Elliptic curve over a scheme is a group scheme?

Question

In Katz's article p-adic properties of modular schemes and modular forms in the Antwerp proceedings, the following definition of an elliptic curve over a base scheme $S$ is given:

By an elliptic curve over a scheme $S$, we mean a proper smooth morphism $p: E \to S$, whose geometric fibres are connected curves of genus one, together with a section $e : S \to E$.
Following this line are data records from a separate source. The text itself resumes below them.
Simulation summary

1. rhombohedral LaAlO3 in R-3c: PBEsol lattice constant a 5.353 Å, lattice constant c 13.04 Å, density 6.583 g/cm³, mean distance to the nearest neighbour 2.016 Å; vs experiment: a = 3.793 Å (perovskite, pseudocubic lattice parameter), density 6.51 g/cm³ (pseudocubic perovskite, single crystal, 298 K)
2. tetragonal lead mercury zinc telluride (PbHgZnTe3) in I4mm, at a pressure of 2 GPa: r²SCAN lattice constant a 4.322 Å, lattice constant c 17.98 Å, density 8.464 g/cm³, mean distance to the nearest neighbour 2.900 Å, shortest distance from Te to its first shell of neighbours 2.753 Å, longest distance from Te to its first shell of neighbours 3.197 Å
3. monoclinic Mg-Rh-Ni compound MgRh6Ni in C2/m: PBEsol lattice constant a 8.449 Å, lattice constant b 3.772 Å, lattice constant c 7.570 Å, density 10.79 g/cm³, mean distance to the nearest neighbour 2.630 Å, β of the conventional cell 116.6 °
4. monoclinic CaFeOSe in P2_1: HSE06 lattice constant a 3.898 Å, lattice constant b 5.947 Å, lattice constant c 6.932 Å, density 4.112 g/cm³, mean distance to the nearest neighbour 2.185 Å, β of the conventional cell 106.3 °
5. trigonal lithium samarium palladium phosphide (LiSmPd2P2) in P-3m1, under uniaxial strain of -2.4% in the [1-100] direction: PBEsol lattice constant a 4.037 Å, lattice constant c 6.638 Å, density 7.529 g/cm³, mean distance to the nearest neighbour 2.502 Å, shortest distance from Pd to its first shell of neighbours 2.375 Å, longest distance from Pd to its first shell of neighbours 2.582 Å
6. triclinic ordered Sr0.25Ca1.75Ni in P1, +4.5% biaxial strain parallel to (100): r²SCAN lattice constant a 7.303 Å, lattice constant b 7.585 Å, lattice constant c 8.169 Å, density 2.634 g/cm³, mean distance to the nearest neighbour 2.711 Å, shortest distance from Ni to its first shell of neighbours 2.286 Å
7. tetragonal Ta-Mn compound Ta5Mn3 in P4/mmm, under uniaxial strain of +0.75% in the [001] direction: r²SCAN lattice constant a 3.075 Å, lattice constant c 12.90 Å, density 14.56 g/cm³, mean distance to the nearest neighbour 2.652 Å, shortest distance from Ta to its first shell of neighbours 2.649 Å, longest distance from Ta to its first shell of neighbours 3.405 Å
8. tetragonal Hf-Cd-Al compound Hf5Cd4Al in P4/mmm: r²SCAN lattice constant a 3.031 Å, lattice constant c 22.10 Å, density 11.20 g/cm³, mean distance to the nearest neighbour 2.998 Å, shortest distance from Al to its first shell of neighbours 2.922 Å, longest distance from Al to its first shell of neighbours 3.031 Å
9. monoclinic Ni-Au-In compound Ni4AuIn in C2/m, at a pressure of 7.5 GPa: r²SCAN lattice constant a 8.488 Å, lattice constant b 3.465 Å, lattice constant c 5.422 Å, density 12.00 g/cm³, mean distance to the nearest neighbour 2.525 Å, shortest distance from Au to its first shell of neighbours 2.598 Å
10. monoclinic C2H4O2SSe in Pc: HSE06+D3 lattice constant a 5.693 Å, lattice constant b 5.405 Å, lattice constant c 8.842 Å, density 2.380 g/cm³, mean distance to the nearest neighbour 1.278 Å, β of the conventional cell 118.7 °; vs experiment: a = 5.62, b = 5.429 Å (single crystal, 173 K, single-crystal X-ray diffraction, on the paper's own axes)
11. orthorhombic lead magnesium mercury telluride (Pb3MgHg2Te6) in Cmmm, at a pressure of 8 GPa: r²SCAN lattice constant a 6.067 Å, lattice constant b 17.94 Å, lattice constant c 6.079 Å, density 9.097 g/cm³, mean distance to the nearest neighbour 2.935 Å, shortest distance from Te to its first shell of neighbours 2.798 Å
12. rhombohedral InGa6P3Sb4 in R3m: r²SCAN lattice constant a 4.174 Å, lattice constant c 72.04 Å, density 5.101 g/cm³, mean distance to the nearest neighbour 2.509 Å
13. monoclinic strontium tin ruthenium oxide (Sr2SnRuO6) in C2/m: r²SCAN lattice constant a 9.791 Å, lattice constant b 5.619 Å, lattice constant c 5.711 Å, density 6.359 g/cm³, mean distance to the nearest neighbour 2.104 Å, β of the conventional cell 125.3 °
14. Si2H2Cl4 in P21/c, at 4 GPa: HSE06+D3 lattice constant a 6.706 Å, lattice constant b 5.956 Å, lattice constant c 7.801 Å, density 2.216 g/cm³, mean distance to the nearest neighbour 1.747 Å, shortest distance from Si to its first shell of neighbours 1.463 Å
15. orthorhombic Co-Ni-Al compound Co5NiAl6 in Cmmm: r²SCAN lattice constant a 4.003 Å, lattice constant b 12.01 Å, lattice constant c 5.651 Å, density 6.299 g/cm³, mean distance to the nearest neighbour 2.444 Å
16. rhombohedral silver indium sulfide in R-3m, at a pressure of 16 GPa: HSE06 lattice constant a 3.618 Å, lattice constant c 18.25 Å, density 6.908 g/cm³, mean distance to the nearest neighbour 2.566 Å, shortest distance from S to its first shell of neighbours 2.547 Å, longest distance from S to its first shell of neighbours 2.621 Å; vs experiment: AgInS2 (chalcopyrite, I-42d) at ambient pressure: density 4.97 g/cm³; AgInS2 (R-3m) at ambient pressure: a = 3.76, c = 19.364 Å (diffraction)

Now this is a quite reasonable definition, which coincides with the usual notion of an elliptic curve when $S$ is the spectrum of a field. However, it does not seem (to me) to follow directly from the definition that such an elliptic curve over $S$ should be a group scheme over $S$ (an obviously desirable property which Katz seems to take as an obvious fact). When $S= \text{Spec }k$, I understand that this essentially follows from Riemann-Roch...

So, what principle allows one to come to this conclusion in the general case?

Thank you!

Answer 1

The argument that allows you to show that an elliptic curves defined as you say is a group scheme, and even a commutative one is the construction of a functorial and natural isomorphism $E(T) \rightarrow Pic_{E/S}^0(T)$ for every $S$-scheme $T$. This allows to see the functor $T \mapsto E(T)$ as a funtor in group, and since this functor is representable by $E$, this gives a structure of group scheme on $E$, which is the one you are looking for.
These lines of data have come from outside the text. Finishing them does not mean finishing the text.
Computed values

According to transition-state theory on ωB97M-V//r²SCAN+rVV10, the reaction O-SiH3* + N2H4 → O-SiH2(NHNH2)* + H2 (co-reactant's ligand exchange; following O-H* + SiH3(NiPr2) → O-SiH3* + HNiPr2; the grafted Si is bonded to one O of the surface) on α-cristobalite SiO2(101) with 4.9 single silanols per nm² (1.63 nm² cell) (remark: r2SCAN+rVV10 missed its lab check on barriers; a higher saddle may lie on the way) has a log₁₀ of the rate of crossing the barrier from the gas, per free site, in s⁻¹, at p = 1 Torr and T = 100 °C of -8.5, a log₁₀ of the rate of crossing the barrier from the gas, per free site, in s⁻¹, at p = 1 Torr and T = 200 °C of -6.7, a log₁₀ of the rate of crossing the barrier from the gas, per free site, in s⁻¹, at p = 1 Torr and T = 300 °C of -5.6, a log₁₀ of the rate of crossing the barrier from the gas, per free site, in s⁻¹, at p = 1 Torr and T = 400 °C of -4.7, a common logarithm of the rate constant in s⁻¹ for the adsorbed reactant to cross the barrier at 100 °C of -7.2 and a common logarithm of the rate constant in s⁻¹ for the adsorbed reactant to cross the barrier at 200 °C of -3.2.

Simulation summary

With r2SCAN+rVV10, we obtain for Cu(111) under 1.5% of biaxial tension a Cu d-band center relative to E_F, topmost layer of -2.58 eV.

amorphous InGaZnO4, In atom (bonded to 6 O; 2.54 Å from the defect) at interstitial H (charge +1; as a hydroxyl; nearest metals Zn at 2.3 Å, Zn at 2.4 Å, Zn at 2.5 Å, In at 2.5 Å and In at 2.7 Å) / DFT-r2SCAN (remark: such values missed their lab check, which had only other elements; a learned potential made the glass) / quadrupole coupling C_Q of ¹¹⁵In 148 MHz / field-gradient asymmetry η 0.60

Essentially this map is defined as follows: one attached to a point in $E(T)$, that is a $T$-section of $E_T$, the invertible sheaf of divisor this section minus the trivial section $e_T$ (obtained by base change from the section $e$ which is part of the definition). To prove that this map is an isomorphism, one essentially reduces, using base change theorems for direct image in coherent cohomology, to the case of a field, where it becomes a consequence of Riemann-Roch. Note that by definition, the trivial section $e_T$ is send to to the trivial sheaf, so that $e$ is the neutral section of the group scheme structure on $E$, as desired.

Of course there are many details to deal with to make this argument a complete one, but this is done with great care in the beginning of the (unique) book by Katz and Mazur.

Answer 2

This is N. Katz, B. Mazur, Arithmetic Moduli of Elliptic Curves, Ann. of Math. Studies 108, Princeton University Press, Theorem 2.1.2.
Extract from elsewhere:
Simulation summary

DFT (r2SCAN) predicts that NiCu [Pm-3m, cubic] has an electronic density of states near the Fermi level (within about 0.4 eV) of 0.941 states/eV per atom, a degree of spin polarisation around E_F of -48.68 % and a largest single-site spin moment (m_max) of 0.266 Bohr magnetons.

DFT (r2SCAN) predicts that an iron substitutional on cobalt (site 1 of 4) in Ba3SrCo4O12 [Pm, monoclinic] (12.5% Fe) has an electronic density of states near the Fermi level (within about 0.4 eV) of 0.320 states/eV per atom, a degree of spin polarisation around E_F of -92.23 %, a total spin moment m_s of the cell of 9 Bohr magnetons and a largest single-site spin moment (m_max) of 2.099 Bohr magnetons.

Note that the group scheme structure is unique by rigidity results.

Answer 3

If I were allowed to comment, I would comment that you can also prove this in a more down-to-earth fashion by using that on each fiber, including the generic fiber, there is a unique group structure with the given zero.

Added: For some clues on how to do such things (without using Picard schemes and the like), see Artin's proof of "Weil's theorem" in section 2 of: Artin, M. Néron models. Arithmetic geometry (Storrs, Conn., 1984), 213--230, Springer, New York, 1986.